[[ PROVIDED PASSAGE, beginning ]]

Using a table might also be an option (for srgb-to-linear especially).
This does not enable any new features yet because EXT_texture_srgb was already
supported via util_format fallbacks, but performance was lacking probably due
to the external function call (the table used by the util_format_srgb code may
not be all that much slower on its own).
Some performance figures (taken from modified gloss, replaced both base and
sphere texture to use GL_SRGB instead of GL_RGB, measured on 1Ghz Sandy Bridge,
the numbers aren't terribly accurate):
normal gloss, aos, 8-wide: 47 fps
normal gloss, aos, 4-wide: 48 fps
normal gloss, forced to soa, 8-wide: 48 fps
normal gloss, forced to soa, 4-wide: 47 fps
patched gloss, old code, soa, 8-wide: 21 fps
patched gloss, old code, soa, 4-wide: 24 fps
patched gloss, new code, soa, 8-wide: 41 fps
patched gloss, new code, soa, 4-wide: 38 fps
So there's a performance hit but it seems acceptable, certainly better
than using the fallback.
Note the new code only works for 4x8bit srgb formats, others (L8/L8A8) will
continue to use the old util_format fallback, because I can't be bothered
to write code for formats noone uses anyway (as decoding is done as part of
lp_build_unpack_rgba_soa which can only handle block type width of 32).

[[ PROVIDED PASSAGE, end ]]

*YOUR TASK*.
Use the notes on sRGB texture performance to answer these:
(a) Through what was EXT_texture_srgb already supported?
(b) What frame rate is listed for "patched gloss, new code, soa, 8-wide"?
(c) Which srgb formats are the only ones the new code works for?

[[ RECORDED INFORMATION, beginning ]]

0.3301, 0.0121], ["Ga", 0.168, 0.6654, 0.0539], ["Ga", 0.3338, 0.0019, 0.0559], ["Ga", 0.1675, 0.1684, 0.0543], ["Ga", 0.3334, 0.4994, 0.0542], ["Ga", 0.5004, 0.8315, 0.055], ["Ga", 0.4995, 0.3338, 0.0554], ["Ga", 0.6688, 0.6689, 0.0539], ["Ga", 0.833, 0.0, 0.0528], ["Ga", 0.6668, 0.1653, 0.0551], ["Ga", 0.8363, 0.5009, 0.0539], ["Ga", 0.002, 0.8348, 0.0535], ["Ga", 0.0006, 0.3325, 0.0532], ["N", 0.0, 0.5, 0.0679], ["N", 0.1667, 0.8333, 0.0679], ["N", 0.0, 0.0, 0.0679], ["N", 0.1667, 0.3333, 0.0679], ["N", 0.3333, 0.6667, 0.0679], ["N", 0.3333, 0.1667, 0.0679], ["N", 0.5, 0.5, 0.0679], ["N", 0.6667, 0.8333, 0.0679], ["N", 0.5, 0.0, 0.0679], ["N", 0.6667, 0.3333, 0.0679], ["N", 0.8333, 0.6667, 0.0679], ["N", 0.8333, 0.1667, 0.0679], ["Ga", 0.0, 0.5, 0.109], ["Ga", 0.1667, 0.8333, 0.109], ["Ga", 0.0, 0.0, 0.109], ["Ga", 0.1667, 0.3333, 0.109], ["Ga", 0.3333, 0.6667, 0.109], ["Ga", 0.3333, 0.1667, 0.109], ["Ga", 0.5, 0.5, 0.109], ["Ga", 0.6667, 0.8333, 0.109], ["Ga", 0.5, 0.0, 0.109], ["Ga", 0.6667, 0.3333, 0.109], ["Ga", 0.8333, 0.6667, 0.109], ["Ga", 0.8333, 0.1667, 0.109], ["N", 0.1667, 0.6667, 0.1224], ["N", 0.3333, 1.0, 0.1224], ["N", 0.1667, 0.1667, 0.1224], ["N", 0.3333, 0.5, 0.1224], ["N", 0.5, 0.8333, 0.1224], ["N", 0.5, 0.3333, 0.1224], ["N", 0.6667, 0.6667, 0.1224], ["N", 0.8333, 1.0, 0.1224], ["N", 0.6667, 0.1667, 0.1224], ["N", 0.8333, 0.5, 0.1224], ["N", 0.0, 0.8333, 0.1224], ["N", 1.0, 0.3333, 0.1224], ["Ga", 0.1667, 0.6667, 0.1634], ["Ga", 0.3333, 1.0, 0.1634], ["Ga", 0.1667, 0.1667, 0.1634], ["Ga", 0.3333, 0.5, 0.1634], ["Ga", 0.5, 0.8333, 0.1634], ["Ga", 0.5, 0.3333, 0.1634], ["Ga", 0.6667, 0.6667, 0.1634], ["Ga", 0.8333, 1.0, 0.1634], ["Ga", 0.6667, 0.1667, 0.1634], ["Ga", 0.8333, 0.5, 0.1634], ["Ga", 0.0, 0.8333, 0.1634], ["Ga", 1.0, 0.3333, 0.1634], ["N", 0.0, 0.5, 0.1769], ["N", 0.1667, 0.8333, 0.1769], ["N", 0.0, 0.0, 0.1769], ["N", 0.1667, 0.3333, 0.1769], ["N", 0.3333, 0.6667, 0.1769], ["N", 0.3333, 0.1667, 0.1769], ["N", 0.5, 0.5, 0.1769], ["N", 0.6667, 0.8333, 0.1769], ["N", 0.5, 0.0, 0.1769], ["N", 0.6667, 0.3333, 0.1769], ["N", 0.8333, 0.6667, 0.1769], ["N", 0.8333, 0.1667, 0.1769], ["Ga", 0.0, 0.5, 0.2179], ["Ga", 0.1667, 0.8333, 0.2179], ["Ga", 0.0, 0.0, 0.2179], ["Ga", 0.1667, 0.3333, 0.2179], ["Ga", 0.3333, 0.6667, 0.2179], ["Ga", 0.3333, 0.1667, 0.2179], ["Ga", 0.5, 0.5, 0.2179], ["Ga", 0.6667, 0.8333, 0.2179], ["Ga", 0.5, 0.0, 0.2179], ["Ga", 0.6667, 0.3333, 0.2179], ["Ga", 0.8333, 0.6667, 0.2179], ["Ga", 0.8333, 0.1667, 0.2179], ["N", 0.1667, 0.6667, 0.2313], ["N", 0.3333, 1.0, 0.2313], ["N", 0.1667, 0.1667, 0.2313], ["N", 0.3333, 0.5, 0.2313], ["N", 0.5, 0.8333, 0.2313], ["N", 0.5, 0.3333, 0.2313], ["N", 0.6667, 0.6667, 0.2313], ["N", 0.8333, 1.0, 0.2313], ["N", 0.6667, 0.1667, 0.2313], ["N", 0.8333, 0.5, 0.2313], ["N", 0.0, 0.8333, 0.2313], ["N", 1.0, 0.3333, 0.2313], ["H", 0.3333, 1.0, 0.2527], ["H", 0.1667, 0.1667, 0.2527], ["H", 0.3333, 0.5, 0.2527], ["H", 0.5, 0.8333, 0.2527], ["H", 0.6667, 0.6667, 0.2527], ["H", 0.6667, 0.1667, 0.2527], ["H", 0.8333, 0.5, 0.2527], ["H", 0.0, 0.8333, 0.2527], ["H", 1.0, 0.3333, 0.2527], ["O", 0.2931, 0.6695, 0.6583], ["Si", 0.4235, 0.1571, 0.74], ["Si", 0.191, 0.1874, 0.9479], ["Al", 0.59, 0.9827, 0.8027], ["N", 0.0307, 0.7591, 0.8556], ["O", 0.3216, 0.2766, 0.8568], ["N", 0.4507, 0.844, 0.9147], ["N", 0.4985, 0.9699, 0.8361], ["Al", 0.6871, 0.7785, 0.7695], ["Al", 0.8706, 0.0809, 0.6469], ["O", 0.9397, 0.2521, 0.6603], ["N", 0.0519, 0.49, 0.9568], ["N", 0.7355, 0.4079, 0.7831], ["O", 0.8464, 0.4478, 0.6545], ["Si", 0.6959, 0.3864, 0.8956], ["Al", 0.4703, 0.4493, 0.7669], ["N", 0.8432, 0.3093, 0.8212], ["O", 0.5494, 0.6959, 0.671], ["N", 0.1959, 0.3404, 0.9575], ["Si", 0.876, 0.6085, 0.6608], ["N", 0.0416, 0.9294, 0.6976], ["N", 0.2222, 0.5284, 0.9072], ["Si", 0.4163, 0.714, 0.6819], ["N", 0.2269, 0.8127, 0.7699], ["Si", 0.4731, 0.0244, 0.6898], ["O", 0.2573, 0.7143, 0.821], ["Si", 0.199, 0.4883, 0.9424], ["N", 0.6621, 0.2705, 0.8705], ["N", 0.6075, 0.8094, 0.9594], ["Al", 0.3755, 0.036, 0.9474], ["N", 0.993, 0.6223, 0.7941], ["N", 0.757, 0.5691, 0.8889], ["Al", 0.814, 0.0662, 0.7563], ["N", 0.5284, 0.6228, 0.9106], ["Si", 0.0247, 0.777, 0.7087], ["O", 0.291, 0.3953, 0.7573], ["Al", 0.242, 0.4201, 0.792], ["N", 0.7967, 0.7127, 0.7857], ["O", 0.8835, 0.2418, 0.7672], ["O", 0.0559, 0.0502, 0.9615], ["N", 0.1902, 0.1609, 0.9128], ["Si", 0.9039, 0.0023, 0.8603], ["N", 0.5229, 0.1068, 0.7213], ["N", 0.3439, 0.1824, 0.9602], ["O", 0.6793, 0.8411, 0.6256], ["N", 0.7814, 0.0852, 0.7175], ["Al", 0.0502, 0.7784, 0.9251], ["Si", 0.8539, 0.6856, 0.8596], ["N", 0.076, 0.5041, 0.6273], ["O", 0.8003, 0.9227, 0.6713], ["O", 0.9392, 0.6544, 0.9518], ["Si", 0.0393, 0.0272, 0.9009], ["O", 0.3783, 0.0877, 0.7719], ["O", 0.4033, 0.4183, 0.8047], ["O", 0.633, 0.1462, 0.7857], ["N", 0.3986, 0.9125, 0.9697], ["Al", 0.8482, 0.965, 0.7086], ["Si", 0.8004, 0.293, 0.7874], ["Al", 0.4096, 0.6814, 0.8948], ["N", 0.8409, 0.913, 0.7446], ["N", 0.2593, 0.7495, 0.874], ["O", 0.9957, 0.7578, 0.7434], ["N", 0.5375, 0.6264, 0.7552], ["Si", 0.0633, 0.6747, 0.7629], ["Si", 0.1665, 0.6183, 0.7097], ["O", 0.3277, 0.0157, 0.6746], ["Si", 0.1649, 0.6711, 0.6407], ["Si", 0.82, 0.5788, 0.797], ["Al", 0.3216, 0.9782, 0.637], ["Al", 0.7254, 0.3659, 0.8378], ["Al", 0.3383, 0.9004, 0.8979], ["O", 0.2493, 0.3252, 0.6237], ["N", 0.0445, 0.4921, 0.6881], ["N", 0.6297, 0.1421, 0.6741], ["Al", 0.3632, 0.5775, 0.7453], ["O", 0.1112, 0.3489, 0.8153], ["O", 0.0419, 0.7071, 0.6508], ["N", 0.0084, 0.0716, 0.6275], ["N", 0.3408, 0.0457, 0.8762], ["O", 0.7791, 0.342, 0.7154], ["N", 0.5246, 0.2742, 0.8252], ["Al", 0.6133, 0.7077, 0.8497], ["O", 0.0362, 0.6188, 0.9082], ["O", 0.0676, 0.0212, 0.8648], ["O", 0.4943, 0.0301, 0.6263], ["N", 0.5218, 0.3585, 0.9074], ["O", 0.6368, 0.3174, 0.9658], ["N", 0.3545, 0.6327, 0.9576], ["Al", 0.5085, 0.3494, 0.9474], ["Al", 0.5528, 0.2537, 0.7884], ["Al", 0.3421, 0.2104, 0.8889], ["N", 0.0457, 0.5578, 0.7371], ["O", 0.2705, 0.0978, 0.624], ["O", 0.9009, 0.0389, 0.8939], ["Si", 0.7006, 0.7685, 0.6529], ["O", 0.2419, 0.9722, 0.819], ["O", 0.5013, 0.3146, 0.7539], ["Si", 0.5801, 0.5263, 0.8919], ["N", 0.8009, 0.8203, 0.8536], ["Si", 0.6436, 0.1618, 0.6392], ["N", 0.5462, 0.5216, 0.8558], ["O", 0.641, 0.2914, 0.625], ["Si", 0.7042, 0.1763, 0.7086], ["O", 0.1053, 0.981, 0.7754], ["O", 0.294, 0.1304, 0.7202], ["N", 0.8848, 0.6201, 0.697], ["O", 0.7773, 0.1756, 0.9616], ["O", 0.4694, 0.834, 0.7846], ["N", 0.7801, 0.67, 0.642], ["O", 0.7217, 0.9544, 0.7861], ["O", 0.9818, 0.8716, 0.9118], ["N", 0.5424, 0.5128, 0.9626], ["Si", 0.945, 0.5194, 0.9362], ["Si", 0.9842, 0.3175, 0.8369], ["Si", 0.9178, 0.4892, 0.711], ["N", 0.2516, 0.8103, 0.6192], ["Si", 0.5264, 0.6385, 0.9464], ["O", 0.9247, 0.1434, 0.8449], ["Al", 0.0259, 0.6164, 0.8331], ["O", 0.4683, 0.8789, 0.6857], ["N", 0.7964, 0.3778, 0.9232], ["O", 0.5426, 0.1289, 0.9306], ["Si", 0.2293, 0.9579, 0.786], ["Si", 0.2041, 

0.2472], ["N", 0.8333, 0.5, 0.2472], ["N", 0.0, 0.8333, 0.2472], ["N", 1.0, 0.3333, 0.2472], ["H", 0.3333, 1.0, 0.27], ["H", 0.1667, 0.1667, 0.27], ["H", 0.3333, 0.5, 0.27], ["H", 0.5, 0.8333, 0.27], ["H", 0.6667, 0.6667, 0.27], ["H", 0.6667, 0.1667, 0.27], ["H", 0.8333, 0.5, 0.27], ["H", 0.0, 0.8333, 0.27], ["H", 1.0, 0.3333, 0.27], ["O", 0.0657, 0.9672, 0.8596], ["O", 0.6184, 0.3501, 0.8421], ["O", 0.7855, 0.6473, 0.8468], ["Sn", 0.1352, 0.8261, 0.8044], ["Sc", 0.8938, 0.2619, 0.8759], ["Sn", 0.2598, 0.1124, 0.8731], ["O", 0.1025, 0.1345, 0.7263], ["O", 0.3149, 0.8019, 0.8], ["Sc", 0.7576, 0.7394, 0.8092], ["O", 0.2907, 0.0124, 0.7868], ["O", 0.771, 0.8953, 0.7167], ["O", 0.9726, 0.6275, 0.8972], ["Sc", 0.9344, 0.9712, 0.7523], ["Sc", 0.0242, 0.0591, 0.8255], ["O", 0.4091, 0.0687, 0.8458], ["O", 0.9937, 0.2138, 0.844], ["O", 0.6479, 0.3244, 0.6725], ["Sn", 0.3704, 0.6551, 0.8121], ["O", 0.0343, 0.6604, 0.7781], ["O", 0.3093, 0.1659, 0.9588], ["O", 0.752, 0.2983, 0.9029], ["O", 0.6921, 0.5429, 0.9052], ["O", 0.3307, 0.6674, 0.6737], ["O", 0.1829, 0.4319, 0.7274], ["Sc", 0.4071, 0.2103, 0.8065], ["O", 0.5548, 0.9653, 0.7788], ["O", 0.6165, 0.7715, 0.8979], ["Sc", 0.2266, 0.3032, 0.7545], ["Sc", 0.7652, 0.4037, 0.8085], ["Sc", 0.1106, 0.5617, 0.7492], ["O", 0.5114, 0.5306, 0.6702], ["O", 0.6463, 0.8267, 0.667], ["O", 0.3981, 0.3673, 0.7222], ["Sn", 0.6559, 0.1527, 0.9377], ["O", 0.1886, 0.3626, 0.9574], ["O", 0.807, 0.1291, 0.9583], ["Sc", 0.9438, 0.7731, 0.8752], ["Sn", 0.6004, 0.4918, 0.8656], ["Sc", 0.3766, 0.9296, 0.7562], ["O", 0.2471, 0.9647, 0.9038], ["O", 0.6904, 0.3267, 0.959], ["O", 0.3464, 0.5032, 0.9108], ["Sc", 0.5724, 0.1921, 0.8753], ["Sn", 0.1849, 0.5194, 0.9333], ["Sc", 0.4779, 0.2459, 0.7038], ["O", 0.3373, 0.0265, 0.7197], ["O", 0.322, 0.1553, 0.6724], ["O", 0.0939, 0.75, 0.8461], ["O", 0.9328, 0.8762, 0.9156], ["O", 0.9891, 0.8874, 0.798], ["O", 0.247, 0.57, 0.8477], ["O", 0.9624, 0.4364, 0.6712], ["O", 0.8382, 0.6987, 0.6699], ["Sn", 0.3479, 0.5032, 0.6968], ["Sn", 0.1378, 0.9997, 0.936], ["O", 0.6976, 0.8312, 0.9594], ["O", 0.4028, 0.3512, 0.7796], ["Sc", 0.839, 0.5032, 0.9301], ["O", 0.6846, 0.1123, 0.8511], ["O", 0.5129, 0.6489, 0.7246], ["O", 0.2572, 0.7466, 0.7331], ["O", 0.4939, 0.0019, 0.9615], ["Sn", 0.6881, 0.6996, 0.6935], ["Sn", 0.8475, 0.986, 0.9348], ["O", 0.4996, 0.4919, 0.9584], ["Sc", 0.6257, 0.8413, 0.7534], ["Sn", 0.1498, 0.9933, 0.698], ["Sn", 0.0345, 0.3416, 0.8095], ["Sc", 0.6908, 0.9999, 0.6915], ["O", 0.3209, 0.6912, 0.9579], ["O", 0.4886, 0.5674, 0.8487], ["O", 0.2622, 0.6957, 0.9011], ["O", 0.4999, 0.8282, 0.8427], ["Sn", 0.5209, 0.0048, 0.8206], ["Sn", 0.3527, 0.8472, 0.6937], ["O", 0.7982, 0.0295, 0.7659], ["O", 0.255, 0.1948, 0.8337], ["O", 0.5227, 0.0315, 0.9056], ["O", 0.8064, 0.6322, 0.958], ["Sc", 0.339, 0.3346, 0.9313], ["O", 0.0753, 0.1984, 0.787], ["O", 0.0086, 0.5046, 0.9556], ["O", 0.0149, 0.8564, 0.7293], ["O", 0.7244, 0.5351, 0.7858], ["O", 0.5328, 0.6782, 0.7882], ["O", 0.7038, 0.5649, 0.7232], ["O", 0.8824, 0.3328, 0.7836], ["O", 0.7688, 0.7689, 0.7641], ["Sc", 0.6483, 0.651, 0.935], ["O", 0.5126, 0.9929, 0.669], ["O", 0.5986, 0.2029, 0.7963], ["O", 0.5277, 0.9256, 0.7241], ["O", 0.0543, 0.4229, 0.8974], ["O", 0.0252, 0.0346, 0.6716], ["Sc", 0.018, 0.2157, 0.6934], ["O", 0.201, 0.4976, 0.7874], ["Sn", 0.0956, 0.5919, 0.869], ["Sc", 0.5596, 0.5223, 0.7562], ["Sc", 0.8831, 0.6626, 0.7482], ["O", 0.8237, 0.0747, 0.8986], ["O", 0.8058, 0.9096, 0.835], ["Sc", 0.6931, 0.9286, 0.8663], ["O", 0.0095, 0.0381, 0.9628], ["O", 0.9321, 0.5198, 0.7296], ["O", 0.1872, 0.8505, 0.6727], ["O", 0.6387, 0.26, 0.7305], ["O", 0.1777, 0.8608, 0.9581], ["O", 0.4495, 0.2865, 0.8897], ["O", 0.8475, 0.1393, 0.6661], ["Sc", 0.3402, 0.8726, 0.9293], ["Sc", 0.7287, 0.1669, 0.7597], ["O", 0.1764, 0.1661, 0.9085], ["Sn", 0.8096, 0.3667, 0.7013], ["Sc", 0.4179, 0.6513, 0.8805], ["O", 0.1909, 0.3535, 0.67], ["O", 0.8448, 0.211, 0.7187], ["O", 0.9455, 0.4305, 0.8408]]}, "structure_after_r2scan": {"lattice_angstrom": [[9.567, 5.524, 0.0], [-9.567, 5.524, 0.0], [0.0, 0.0, 44.619]], "sites_fractional": [["Ga", 0.9937, 0.4911, 0.6316], ["Ga", 0.1684, 0.8331, 0.6299], ["Ga", 0.0013, 0.0013, 0.6301], ["Ga", 0.1719, 0.3361, 0.6283], ["Ga", 0.3345, 0.6661, 0.6302], ["Ga", 0.3314, 0.1651, 0.6306], ["Ga", 0.5039, 0.5032, 0.6285], ["Ga", 0.6655, 0.8311, 0.6262], ["Ga", 0.5026, 0.0009, 0.6275], ["Ga", 0.6669, 0.3337, 0.6305], ["Ga", 0.8349, 0.6698, 0.6294], ["Ga", 0.8382, 0.165, 0.6261], ["N", 0.1639, 0.6625, 0.617], ["N", 0.3344, 0.0004, 0.6149], ["N", 0.1685, 0.1677, 0.6147], ["N", 0.3369, 0.5033, 0.6147], ["N", 0.4967, 0.8312, 0.6136], ["N", 0.4992, 0.3323, 0.6159], ["N", 0.668, 0.6657, 0.6133], ["N", 0.8353, 0.9956, 0.6131], ["N", 0.67, 0.169, 0.6147], ["N", 0.8328, 0.5001, 0.6156], ["N", 0.005, 0.8362, 0.6153], ["N", 0.0047, 0.3339, 0.6139], ["Ga", 0.1659, 0.6658, 0.5719], ["Ga", 0.333, 0.0002, 0.5711], ["Ga", 0.1669, 0.1667, 0.5711], ["Ga", 0.3339, 0.5009, 0.5708], ["Ga", 0.499, 0.8326, 0.5703], ["Ga", 0.4998, 0.3328, 0.5715], ["Ga", 0.6671, 0.6663, 0.5702], ["Ga", 0.8343, 0.9992, 0.5701], ["Ga", 0.667, 0.1675, 0.5707], ["Ga", 0.8334, 0.5, 0.5716], ["Ga", 0.0008, 0.8341, 0.5713], ["Ga", 0.0013, 0.3343, 0.5706], ["N", 0.0, 0.5, 0.5563], ["N", 0.1667, 0.8333, 0.5563], ["N", 0.0, 0.0, 0.5563], ["N", 0.1667, 0.3333, 0.5563], ["N", 0.3333, 0.6667, 0.5563], ["N", 0.3333, 0.1667, 0.5563], ["N", 0.5, 0.5, 0.5563], ["N", 0.6667, 0.8333, 0.5563], ["N", 0.5, 0.0, 0.5563], ["N", 0.6667, 0.3333, 0.5563], ["N", 0.8333, 0.6667, 0.5563], ["N", 0.8333, 0.1667, 0.5563], ["Ga", 0.0, 0.5, 0.5124], ["Ga", 0.1667, 0.8333, 0.5124], ["Ga", 0.0, 0.0, 0.5124], ["Ga", 0.1667, 0.3333, 0.5124], ["Ga", 0.3333, 0.6667, 0.5124], ["Ga", 0.3333, 0.1667, 0.5124], ["Ga", 0.5, 0.5, 0.5124], ["Ga", 0.6667, 0.8333, 0.5124], ["Ga", 0.5, 0.0, 0.5124], ["Ga", 0.6667, 0.3333, 0.5124], ["Ga", 0.8333, 0.6667, 0.5124], ["Ga", 0.8333, 0.1667, 0.5124], ["N", 0.1667, 0.6667, 0.4981], ["N", 0.3333, 1.0, 0.4981], ["N", 0.1667, 0.1667, 0.4981], ["N", 0.3333, 0.5, 0.4981], ["N", 0.5, 0.8333, 0.4981], ["N", 0.5, 0.3333, 0.4981], ["N", 0.6667, 0.6667, 0.4981], ["N", 0.8333, 1.0, 0.4981], ["N", 0.6667, 0.1667, 0.4981], ["N", 0.8333, 0.5, 0.4981], ["N", 0.0, 0.8333, 0.4981], ["N", 1.0, 0.3333, 0.4981], ["Ga", 0.1667, 0.6667, 0.4542], ["Ga", 0.3333, 1.0, 0.4542], ["Ga", 0.1667, 0.1667, 0.4542], ["Ga", 0.3333, 0.5, 0.4542], ["Ga", 0.5, 0.8333, 0.4542], ["Ga", 0.5, 0.3333, 0.4542], ["Ga", 0.6667, 0.6667, 0.4542], ["Ga", 0.8333, 1.0, 0.4542], ["Ga", 0.6667, 0.1667, 0.4542], ["Ga", 0.8333, 0.5, 0.4542], ["Ga", 0.0, 0.8333, 0.4542], ["Ga", 1.0, 0.3333, 0.4542], ["N", 0.0, 0.5, 0.4399], ["N", 0.1667, 0.8333, 0.4399], ["N", 0.0, 0.0, 0.4399], ["N", 0.1667, 0.3333, 0.4399], ["N", 0.3333, 0.6667, 0.4399], ["N", 0.3333, 0.1667, 0.4399], ["N", 0.5, 0.5, 0.4399], ["N", 0.6667, 0.8333, 0.4399], ["N", 0.5, 0.0, 0.4399], ["N", 0.6667, 0.3333, 0.4399], ["N", 0.8333, 0.6667, 0.4399], ["N", 0.8333, 0.1667, 0.4399], ["Ga", 0.0, 0.5, 0.396], ["Ga", 0.1667, 0.8333, 0.396], ["Ga", 0.0, 0.0, 0.396], ["Ga", 0.1667, 0.3333, 0.396], ["Ga", 0.3333, 0.6667, 0.396], ["Ga", 0.3333, 0.1667,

[[ RECORDED INFORMATION, end ]]

*ANSWER SPACE*.
(a) util_format fallbacks
(b) 41 fps
(c) 4x8bit srgb formats